For completeness we report mean performance in the encoding phase for each of the word judgment condition. See above table.

Recall Test

# obtain recall data from typed answers

recall_data <- filtered_data %>%
  filter(phase %in% c("recall_1","recall_2") == TRUE ) %>%
  select(ID,phase,paragraph) %>%
  pivot_wider(names_from = phase,
              values_from = paragraph) %>%
  mutate(recall_1 = paste(recall_1,recall_2,sep = " ")) %>%
  select(ID,recall_1) %>%
 # separate_longer_delim(cols = recall_1,
 #                        delim = " ") %>%
  mutate(recall_1 = tolower(recall_1)) %>%
  mutate(recall_1 = gsub("[^[:alnum:][:space:]]","",recall_1))

encoding_words_per_subject <- filtered_data %>%
  filter(encoding_trial_type == "study_word",
         phase == "main_study")

recall_data <- left_join(encoding_words_per_subject,recall_data,by = 'ID') %>%
  mutate(recall_1 = strsplit(recall_1," "))

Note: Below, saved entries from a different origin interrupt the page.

KIn(TeO3)2 (Pnma) / AM05 / mean atomic volume: 17 Å3/atom; vs observed: volume = 16.01 Å³/atom (298 K, diffraction)
La4FeSb2S10 (Pbcm) / HSE06 (remark: in its own antiferromagnetic order) / magnetic moment per atom: 0.0 μ_B/atom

Calculated properties

compound & system & functional & remark & result \\
\hline
interstitial O in non-crystalline InGaZnO4 & peroxo site, q = 0 geometry: d(O–Ga) = 1.88 Å, d(O–Zn) = 2.07 Å, d(O′–Zn) = 2.00 and 2.22 Å, EF = EC, vs. ½O2 & DD-PBE0 & a learned potential made the glass; not checked against measurements, and a related check on crystals missed; one site in one model & E_form, charge state 0 1.17 eV \\
Ru(C2H5) adsorbed on Ru(10-15) & - & RPBE//rev-vdW-DF2 & the same calculation in rev-vdW-DF2 missed its lab check & formation energy relative to Ru(s), CH4(g) and H2(g) 1.60 eV \\
NH-precovered Mo(110) (7.1 NH per nm²) with adsorbed NH2 & slab area 1.12 × 10⁻¹⁴ cm² per cell & r²SCAN+rVV10//rev-vdW-DF2 & the same calculation in rev-vdW-DF2 missed its lab check on clean surfaces; the layer has a lower arrangement that the search missed; the search may have missed a lower arrangement of the layer & formation energy referenced to gas-phase NH3 and H2 -1.07 eV; coverage-induced change in adsorption energy from the clean surface (positive if weaker) 0.23 eV \\
Rh(CH3)F5/Rh(111) & - & rev-vdW-DF2 & this method missed its lab check; some starts fell apart, so it may be short-lived & energy of formation from Rh(s), CH4(g), HF(g) and H2(g) 2.81 eV \\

Calculated properties

| crystal | symmetry | system | method | electronic DOS in a window of about ±0.4 eV centered on the Fermi energy [states/eV per atom] |
|---|---|---|---|---|
| Mo3ReS8 | Pm | +1.6% (001) biaxial strain | rSCAN | 0.246 |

Task: estimate the r2SCAN meta-GGA result for KCu4AsS4 (space group P21).
Answer: formation energy -0.47 eV/atom

In experiments on Be2C (Fm-3m), the formation enthalpy is -117.15 kJ/mol (298.15 K).
Q: What does vdW-DF2 give for antifluorite Be2C?
A: The formation energy is -0.26 eV/atom.

When ReSi (P213) is measured, the formation enthalpy is -10.2 kcal/mol (cubic).
Task: estimate the r2SCAN meta-GGA result for FeSi-type ReSi.
Answer: formation energy -0.29 eV/atom

Measurements on SnS (Pnma) find a formation enthalpy of -100 kJ/mol.
Q: What does MACE-MPA-0 (a learned potential that was trained on PBE), at its own relaxed structure and not DFT's give for α-SnS (space group Pnma)?
A: The formation energy is -0.45 eV/atom.

When YbS (Fm-3m) is measured, the formation enthalpy is -97.9 kcal/mol (298 K).
Q: What does OFR2 give for rock-salt YbS (space group Fm-3m)?
A: The formation energy is -2.31 eV/atom.

Task: estimate the r2SCAN0 result for EuB6 (space group Pm-3m).
Answer: formation energy -0.54 eV/atom

In experiments on RuO2 (P42/mnm), the formation enthalpy is -305 kJ/mol (tetragonal, 298 K).
Q: What does SCAN give for rutile RuO2?
A: The formation energy is -1.24 eV/atom.

Task: estimate the r2SCAN, corrected for spin-orbit coupling result for Li2PbGeS4 (space group I-42m).
Answer: formation energy -0.92 eV/atom

Q: What does r2SCAN+rVV10 give for K3GdF6 (space group P21/c)?
A: The formation energy is -3.55 eV/atom.

Task: estimate the DFT (PBE) result for rhombohedral CsGeCl3 (space group R3m).
Answer: formation energy -1.40 eV/atom

In the lab, Pd3Si (Pnma) shows a formation enthalpy of -253 kJ/mol, or -0.655 eV/atom (298 K).
Task: estimate the r2SCAN+D3 result for Pd3Si (space group Pnma).
Answer: formation energy -0.63 eV/atom

Q: What does BEEF-vdW give for TlHgCl3 (space group Pnma)?
A: The formation energy is -0.91 eV/atom.

In experiments on WCl4 (C2/m), the formation enthalpy is -443 kJ/mol, or -0.918 eV/atom (298 K).
Task: estimate the BLYP result for WCl4 (space group C2/m).
Answer: formation energy -0.92 eV/atom

When GaN (P63mc) is measured, the formation enthalpy is -37.7 kcal/mol (standard heat of formation extracted from N2 equilibrium pressure curve, equilibrium N2 pressure).
Task: estimate the r2SCAN0 result for zinc-blende GaN.
Answer: formation energy -0.70 eV/atom

In the lab, FeCr2O4 (Fd-3m) shows a formation enthalpy of -341.9 kcal/mol (298 K).
Task: estimate the r2SCAN meta-GGA result for FeCr2O4 (space group Fd-3m).
Answer: formation energy -2.14 eV/atom

Q: What does r2SCAN meta-GGA give for BiNbO4 (space group Pnna)?
A: The formation energy is -2.30 eV/atom.

Experiment gives ZrO2 (phase not stated) a formation enthalpy of -3.8023 eV/atom (298 K).
Task: estimate the LAK result for cubic ZrO2 (space group Fm-3m).
Answer: formation energy -3.69 eV/atom

Measurements on BaBr2 (Pnma) find a formation enthalpy of -757.2 kJ/mol (quoted from a thermochemical compilation).
Q: What does MS2 give for orthorhombic BaBr2 (space group Pnma)?
A: The formation energy is -2.38 eV/atom.

Measurements on CrN (Fm-3m) find a formation enthalpy of -28.2 kcal/mol (rock salt (B1), 298 K).
Q: What does revPBE+D3 give for B1 CrN?
A: The formation energy is -0.53 eV/atom.

Task: estimate the r2SCAN+D3 result for CaCuP2O7 (space group P21/c).
Answer: formation energy -2.44 eV/atom

When Ag2WO4 (phase not stated) is measured, the formation enthalpy is -221.2 kcal/mol (298 K).
Q: What does r2SCAN+rVV10 give for Ag2WO4 (space group Pnn2)?
A: The formation energy is -1.43 eV/atom.

Task: estimate the SCAN result for Tl2TeI6 (space group P21/c).
Answer: formation energy -0.41 eV/atom

Q: What does rev-vdW-DF2 give for GdFe3(BO3)4 (space group R32)?
A: The formation energy is -2.22 eV/atom.

Q: What does vdW-DF-cx give for ScSI (space group Pmmn)?
A: The formation energy is -1.70 eV/atom.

# implement a spell-checking method

recall_success <- c()
min_string_distance <- c()
for(i in 1:dim(recall_data)[1]){
  recalled_words <- unlist(recall_data$recall_1[i])
  recalled_words <- recalled_words[recalled_words != ""]
  if (length(recalled_words) == 0 ) recalled_words <- "nonerecalled"
  recall_success[i] <- tolower(recall_data$target_word[i]) %in% recalled_words
  min_string_distance[i] <- min(sapply(recalled_words,FUN = function(x) {
  stringdist::stringdist(a=x,b = tolower(recall_data$target_word[i]), method = "lv")
}))
}

# recall proportion correct by subject
# correct for unequal conditions. 4 words in recall, 8 words in no recall

recall_data_subject <- recall_data %>%
  mutate(recall_success = recall_success,
         min_string_distance = min_string_distance) %>%
  mutate(close_recall = min_string_distance <= 2) %>%
  group_by(ID,study_instruction,encoding_recall,block_type) %>%
  summarise(number_recalled = sum(recall_success),
            number_close_recalled = sum(close_recall)) %>%
  ungroup() %>%
  mutate(proportion_recalled = case_when(encoding_recall == "no_recall" ~ number_close_recalled/6,
                                         encoding_recall == "recall" ~ number_close_recalled/6)) %>%
  mutate(ID = as.factor(ID),
         study_instruction = as.factor(study_instruction),
         encoding_recall = as.factor(encoding_recall),
         block_type = as.factor(block_type))

# Condition means
mean_recall_data <- get_mean_sem(recall_data_subject,
             c("study_instruction","encoding_recall", "block_type"),
             "proportion_recalled") %>%
  ungroup() %>%
  mutate(study_instruction = factor(study_instruction,levels = c("case","semantic","self")),
         `Retrieval Practice` = case_when(
           encoding_recall == "no_recall" ~ "No Retrieval Practice \n during study \n",
           encoding_recall == "recall" ~ "Retrieval Practice \n during study \n",
                                          ))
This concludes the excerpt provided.